President – CRISTINA DONADIO

A Neapolitan actress, author and director, Cristina Donadio has a very long career that began in the theatre in the 1970s, then moved on to the cinema, but achieved true fame thanks to the role of the camorrist Scianel in the cult Italian series Gomorra.
Beginnings
Born in Naples in 1960, Cristina Donadio first took the stage alongside the great Nino Taranto in 1977. In the years to come, she would also work alongside other big names in Neapolitan acting such as Eduardo De Filippo and Aldo Giuffrè. He worked closely with other high-profile theatre personalities such as Mico Galdieri, Aroldo Tieri, Edmo Fenoglio and the excellent Gianni Agus.
The film debut
As early as 1978, she made her film debut in Werner Schroeter’s film Nel Regno di Napoli, alongside Dino Mele and Ida Di Benedetto. To her, goes the role of the young Vittoria. In the 1980s, she was directed by Pasquale Squitieri in Razza selvaggia, then passed under the watchful eye of the great Liliana Cavani in La pelle (1981) and in front of the lens of Vittorio Caprioli for Stangata napoletana (1982).
Happy Encounters
Highly appreciated by Pappi Corsicato, who strongly wanted her in some of his most famous productions of the 1990s and 2000s (Libera, I buchi neri, I vesuviani, Chimera and in the television series Vivi e lascia vivere), she was also often directed by Pasquale Marrazzo (Malemare, Asuddelsole) and Edoardo De Angelis (Perez and the splendid Il vizio della speranza), who will entrust her with strong female characters, often defeated by life and disillusioned by any form or possibility of redemption. Meanwhile, her meeting with Enzo Moscato and the Teatro di Frontiera marked a crucial change in her activity as a theatre actress, leading her to hone resources and skills that would make her the great and significant performer she is today.
Success
After a good number of television experiences with dramas and miniseries, she joined the cast of Gomorra – La serie, which brought her to definitive national fame. A leading role that Donadio brings home with extreme care, without the fear of appearing grotesque in front of the viewers’ eyes. The lit cigarette always between her fingers, the hoarse voice, the blond hair and a face with soft but broad contours mark a character who makes Italian television history. Rarely has such an incisive protagonist-antagonist been seen on our television screens.
The opening to comedy
Meanwhile, it is the lightness of Stefano Incerti and his La parrucchiera that gives her the best film role she has had so far. Although the film does not stand out for its originality, Donadio is excellent and lively in this neo-feminist Neapolitan-style film, in which she enters powerfully into the scene with the character of Patrizia, at times overshadowing equally good actors such as Pina Turco, Stefania Zambrano, the always perfect Massimiliano Gallo and Arturo Muselli.

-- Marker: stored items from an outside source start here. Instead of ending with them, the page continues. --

Computed values

According to optB88-vdW, bromine on the selenium site (BrSe) (next to 3 Cd and 1 Hg) in Cd₂Hg₂SSe₃ (R3m, rhombohedral) (substituted fraction x = 1/12) (remark: doubtful: it includes the strain energy of another functional's geometry) has a ΔE_sub of -0.14 eV.
At the DFT-r2SCAN level, Nb₃Mo₂CrC₄N₂ (C2/m, monoclinic) (remark: not the ground state; doubtful: it includes the strain energy of another functional's geometry) shows a formation energy from the elements of -0.31 eV atom⁻¹.
According to SevenNet-0 (machine-learned potential), a neutral tin antisite on the silicon site (SnSi) (site 2 of 2) in SnGe₉Si₂ (Cm, monoclinic) (36-atom cell, chemical potentials of the pure elements) has a formation energy E_f of 0.36 eV.
According to AM05, Zr₅Se₃S (Cm, monoclinic) has a D(E) averaged from about 0.4 eV below to about 0.4 eV above E_F of 0.645 states/eV per atom.
At the r2SCAN-L level, Sn substituting for Al (7-fold site) in SrCu2Al3 (Cmcm) (1 in 12) (remark: doubtful: it includes the strain energy of another functional's geometry) shows a ΔE_sub of 0.36 eV.
At the DFT-r2SCAN level, phosphorus on the sulfur site (PS) (next to 3 Cu and 1 Ge) in copper germanium sulfide (Imm2, orthorhombic) (substituted fraction x = 1/15) shows a D(E) averaged from about 0.4 eV below to about 0.4 eV above E_F of 0.196 states/eV per atom.
At the PET-MAD-S 1.6 (machine-learned potential) level, Mg₃Sc₄Al (P4/mmm, tetragonal) (remark: without LO-TO splitting) shows a highest Γ-point phonon frequency of 279 cm⁻¹.
At the MS0 level, the (100) surface plane of InAl₂As₃ (Pmn2₁, orthorhombic) (thickness t = 4.1 Å) (remark: doubtful: it includes the strain energy of another functional's geometry) shows a surface energy of 0.61 J/m^2.
According to DFT-r2SCAN, Mo substituting for Ta in Ba2LuTaO6 (Fm-3m) (1 in 4) has a ΔE_sub of 4.23 eV.
At the DFT-r2SCAN level, hafnium on the niobium site (HfNb) (5-fold site) in γ-Nb₄N₃ (I4/mmm, tetragonal) (substituted fraction x = 1/20) shows a D(E) averaged from about 0.4 eV below to about 0.4 eV above E_F of 0.382 states/eV per atom.
According to rev-vdW-DF2, the (100) surface plane of Nb₆WRh (I4/mmm, tetragonal) (thickness t = 11.4 Å) has a D(E) averaged from about 0.2 eV below to about 0.2 eV above E_F of 1.030 states/eV per atom.
At the r2SCAN+SOC level, the neutral gallium vacancy (Vac_Ga) (next to 4 Ga, 6 Ti and 2 V) in Ti₅VGa₆ (Immm, orthorhombic) (36-atom cell, chemical potentials of the pure elements) (remark: doubtful: it includes the strain energy of another functional's geometry) shows a formation energy E_f of 2.55 eV.
According to WC, the (110) surface of CoCuInBi (Pmc21) (6.4 Å film) has a D(E) averaged from about 0.2 eV below to about 0.2 eV above E_F of 0.826 states/eV per atom, a spin polarization near the Fermi level of -48.36 % and a largest atomic spin magnetic moment of 1.147 Bohr magnetons.
According to DFT-PBEsol, B substituting for C (next to 3 Nb and 3 Zr) in ZrNb3Al2C2 (P3m1) (1 in 8) has a D(E) averaged from about 0.4 eV below to about 0.4 eV above E_F of 0.359 states/eV per atom.
According to MACE-MPA-0+D3(BJ) (machine-learned potential), tin on the germanium site (SnGe) (site 1 of 2) in strontium digermanide (R-3m, rhombohedral) (substituted fraction x = 1/16) has a ΔE_sub of 0.00 eV.
According to vdW-DF-cx, niobium on the tungsten site (NbW) in Ta₂WMoS₈ (P-6m2, hexagonal) (substituted fraction x = 1/4) (remark: doubtful: it includes the strain energy of another functional's geometry) has a ΔE_sub of -0.89 eV.
At the r2SCAN+D3(BJ) level, a 2D sheet of ThOI₂ (R3m, rhombohedral) (4 layers thick) shows an IP of 6.03 eV.
According to SevenNet-l3i5 (machine-learned potential), a neutral chromium antisite on the iron site (CrFe) in CrFe₂Pt₉ (P4/mmm, tetragonal) (48-atom cell, chemical potentials of the pure elements) (remark: not the ground state) has a formation energy E_f of -0.04 eV.
According to DFT-r2SCAN, the neutral gallium vacancy (VGa) (site 4 of 6) in Ga₆N₅Sb (Pm, monoclinic) (24-atom simulation cell) has an average displacement of first-nearest-neighbor atoms away from the defect site of 0.220 angstrom and a maximum host-atom displacement of 0.295 angstrom.
At the PET-OMat-S (machine-learned potential) level, Tl₂CSe₂S (Cc, monoclinic) (remark: doubtful: it relaxed to a cell whose proportions differ from the given one's by over 8%) shows a mean atomic volume of 30.4 Å3/atom.
At the DFT-r2SCAN level, a neutral antimony antisite on the gallium site (SbGa) (next to 1 P and 3 Sb) in Ga₃Al₂P₂Sb₃ (R3m, rhombohedral) (30-atom cell, chemical potentials of the pure elements) shows a formation energy E_f of 2.45 eV.
At the r2SCAN+SOC level, the (100) surface of Sn2HgS3 (I4/mmm) (5.9 Å film) (remark: doubtful: it includes the strain energy of another functional's geometry) shows a surface energy of 0.45 J/m^2.
According to DFT-PBEsol, Ag2Ga4As2SeS3 (C2) has an average distance between Se and its 4 nearest neighbours of 2.542 angstrom and an average distance between S and its 4 nearest neighbours of 2.414 angstrom.
According to DFT-r2SCAN, Ge2Si (Cm) has a calculated maximum gap around the Fermi energy of 0.449 eV and a calculated gap between the highest occupied and lowest unoccupied levels of 0.449 eV.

The hairdresser opened the door to comedy, which she had previously frequented much less, and allowed her to be directed by Vincenzo Salemme in Con tutto il cuore. Although that disturbing atmosphere of menace that she is able to create with her mere appearance, a legacy left to her by Scianel, never seems to leave her, not even when, in a very brief but terrible appearance, she pierces the screen of the Italian horror film A Classic Horror Story by Roberto De Feo and Paolo Strippoli. In 2022, she returned to drama with Francesco Patierno’s The Cure, in a reinterpretation of Camus’ The Plague.
Director and author Theatrically, she successfully ventures as a director and author of a very special type of ‘figure theatre’. She has staged many plays: ‘…E allora mi hanno rinchiusa…’; ‘Piccola suite in blu minore’; ‘Il Dolore della guerra’; ‘Res-Emotion’; ‘Io, Clitemnestra, il verdetto’; ‘Città di mare con sirene’; ‘Transformation’; ‘Sexton’; and ‘…È tutto qui e nulla è ancora compiuto…’.